Capsule Network Tutorial

Author: Jinjing Zhou, Jake Zhao, Zheng Zhang, Jinyang Li

It is perhaps a little surprising that some of the more classical models can also be described in terms of graphs, offering a different perspective. This tutorial describes how this can be done for the capsule network.

Key ideas of Capsule

The Capsule model offers two key ideas.

Richer representation In classic convolutional networks, a scalar value represents the activation of a given feature. By contrast, a capsule outputs a vector. The vector’s length represents the probability of a feature being present. The vector’s orientation represents the various properties of the feature (such as pose, deformation, texture etc.).

Dynamic routing The output of a capsule is preferentially sent to certain parents in the layer above based on how well the capsule’s prediction agrees with that of a parent. Such dynamic “routing-by-agreement” generalizes the static routing of max-pooling.

During training, routing is done iteratively; each iteration adjusts “routing weights” between capsules based on their observed agreements, in a manner similar to a k-means algorithm or competitive learning.

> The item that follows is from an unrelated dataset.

[-2.19, 6.645, 6.928], [-2.086, 4.414, 8.403], [-6.766, 4.379, 8.564], [2.346, 4.318, 8.645], [0.014, 2.258, 9.379], [-4.392, 3.651, 9.502], [0.103, 5.527, 9.863], [-2.243, 4.115, 11.596], [2.164, 4.166, 11.805], [-6.425, 4.215, 11.772], [0.032, 1.984, 12.47], [-4.314, 6.479, 12.654], [-0.134, 6.149, 12.662], [3.787, 4.656, 15.038], [-3.758, 3.979, 14.49], [-0.19, 3.996, 15.101], [-2.21, 6.843, 15.174], [-6.309, 6.003, 15.142], [1.542, 6.279, 16.409], [2.272, 3.664, 18.076], [-7.362, 4.097, 18.162], [-0.656, 5.892, 18.537], [-0.694, 2.426, 18.472], [-3.833, 4.917, 17.689], [-0.289, 0.478, 21.296], [-5.62, 5.844, 20.637], [-2.996, 3.37, 20.78], [0.413, 4.299, 21.461], [-2.088, 6.813, 21.646]]}, "structure_relaxed_in_r2scan": {"lattice_angstrom": [[4.37, 4.37, 0.0], [-8.74, 4.37, 0.0], [-4.555, -1.136, 40.942]], "species": ["Er", "Er", "Er", "Er", "Er", "Sb", "Sb", "Er", "Sb", "Er", "Er", "Er", "Er", "Al", "Al", "Al", "Sb", "Sb", "Sb", "Al", "Al", "Al", "Sb", "Sb", "Sb", "Al", "Al", "Al", "Sb", "Sb", "Sb", "Al", "Al", "Al", "Sb", "Sb", "Sb", "Al", "Al", "Al", "Sb", "Sb", "Sb", "Al", "Al", "Al", "Sb", "Sb", "Sb", "Al", "Al", "Al", "Sb", "Sb", "Sb", "Er", "Al", "Al", "Er", "Er", "Er", "Sb", "Sb", "Sb", "Er", "Er", "Er", "Er", "Er", "Sb", "Er", "Er", "Er", "Er", "Er", "Er", "Er", "Er", "Er", "Er"], "cartesian_positions_angstrom": [[0.522, 6.188, -17.7], [-6.26, 4.387, -17.555], [3.102, 3.553, -17.572], [-3.126, 5.497, -16.945], [-0.345, 2.661, -16.671], [1.69, 4.832, -15.138], [-3.522, 8.124, -15.064], [-4.75, 2.812, -14.74], [-1.916, 4.266, -14.435], [-6.039, 6.248, -14.532], [-0.638, 0.773, -12.638], [-3.053, 6.363, -12.441], [0.213, 4.393, -12.34], [-5.183, 4.198, -12.311], [-2.812, 2.924, -12.16], [-6.395, 6.59, -11.631], [-6.677, 4.267, -10.083], [-2.198, 4.601, -10.099], [2.186, 4.409, -9.996], [-4.41, 4.339, -8.559], [-0.04, 4.368, -8.513], [4.323, 4.338, -8.433], [-4.376, 6.499, -6.95], [-0.0, 2.19, -6.958], [-4.368, 2.183, -6.961], [-2.185, 2.185, -5.408], [-2.185, 6.555, -5.408], [2.185, 2.185, -5.408], [-2.185, 4.37, -3.863], [-6.555, 4.37, -3.863], [2.185, 4.37, -3.863], [-8.74, 4.37, -2.318], [0.0, 4.37, -2.318], [-4.37, 4.37, -2.318], [0.0, 2.185, -0.772], [-4.37, 2.185, -0.772], [-4.37, 6.555, -0.772], [-2.185, 6.555, 0.772], [-6.555, 6.555, 0.772], [-2.185, 2.185, 0.772], [-6.555, 4.37, 2.318], [2.185, 4.37, 2.318], [-2.185, 4.37, 2.318], [0.0, 4.37, 3.863], [-4.37, 4.37, 3.863], [0.0, 0.0, 3.863], [-4.37, 2.185, 5.408], [-4.37, 6.555, 5.408], [0.0, 2.185, 5.408], [-6.507, 6.53, 6.953], [-2.247, 2.084, 6.979], [-2.187, 6.659, 6.982], [-2.066, 4.387, 8.444], [-6.662, 4.407, 8.63], [2.39, 4.292, 8.643], [0.018, 2.264, 9.313], [-4.315, 3.613, 9.651], [0.166, 5.462, 9.824], [-2.096, 4.142, 11.69], [2.179, 4.238, 11.798], [-6.319, 4.216, 11.869], [0.147, 1.99, 12.367], [-4.236, 6.437, 12.635], [-0.058, 6.217, 12.669], [4.092, 4.465, 14.702], [-3.716, 3.93, 14.662], [-0.169, 3.837, 14.956], [-2.138, 6.759, 15.085], [-6.164, 5.954, 15.18], [1.829, 5.93, 15.997], [2.27, 3.646, 18.004], [-7.363, 4.371, 17.914], [-0.384, 6.203, 18.092], [-1.038, 2.747, 18.276], [-3.813, 5.333, 17.894], [-0.494, 0.576, 20.8], [-5.912, 5.875, 20.527], [-3.264, 3.246, 20.709], [0.249, 4.288, 21.008], [-2.34, 6.771, 20.951]]}}], "notes_on_the_results": {"notes": ["in cells 1 and 2 the two interfaces together are rich in the semiconductor's anions, as the search could choose among a face's endings and add atoms; a real contact with fewer to draw on could have another barrier", "in all of its cells the two crystals have mixed, so the interface isn't abrupt: the barrier there is that of the mixed layer found, and not of the contact's own crystal and face, and the interface energy includes the heat of that reaction, as far as this thin cell and short search let it go", "the search could add or remove atoms at the chemical potentials given, as if from a reservoir, and the interface energy includes what that gained; had the two crystals been their only source, with pure elements left over, the same cells would give −1.58 J/m², or less if those elements reacted in turn", "the learned potential has this contact's own cell up to 4% from r²SCAN's, so its choice of cells, and the strain energy that the interface energy rests on, are less sure"]}, "run_times": ["structure search with the learned potential PET-MAD, 2 runs (80 to 129 atoms): 535 to 645 s each on 16 vCPUs (AMD EPYC, Intel Xeon).", "r²SCAN relaxation in our DFT code, 2 runs (80 to 129 atoms): 100 to 193 s each on 16 vCPUs (AMD EPYC).", "r²SCAN single point in our DFT code (129 atoms): 768 s on 16 vCPUs (AMD EPYC).", "r²SCAN single point in our DFT code (80 atoms): 106 s on 16 vCPUs (AMD EPYC)."]}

In this tutorial, we show how capsule’s dynamic routing algorithm can be naturally expressed as a graph algorithm. Our implementation is adapted from Cedric Chee, replacing only the routing layer. Our version achieves similar speed and accuracy.

Model Implementation

Step 1: Setup and Graph Initialization

The connectivity between two layers of capsules form a directed, bipartite graph, as shown in the Figure below.

Each node \(j\) is associated with feature \(v_j\), representing its capsule’s output. Each edge is associated with features \(b_{ij}\) and \(\hat{u}_{j|i}\). \(b_{ij}\) determines routing weights, and \(\hat{u}_{j|i}\) represents the prediction of capsule \(i\) for \(j\).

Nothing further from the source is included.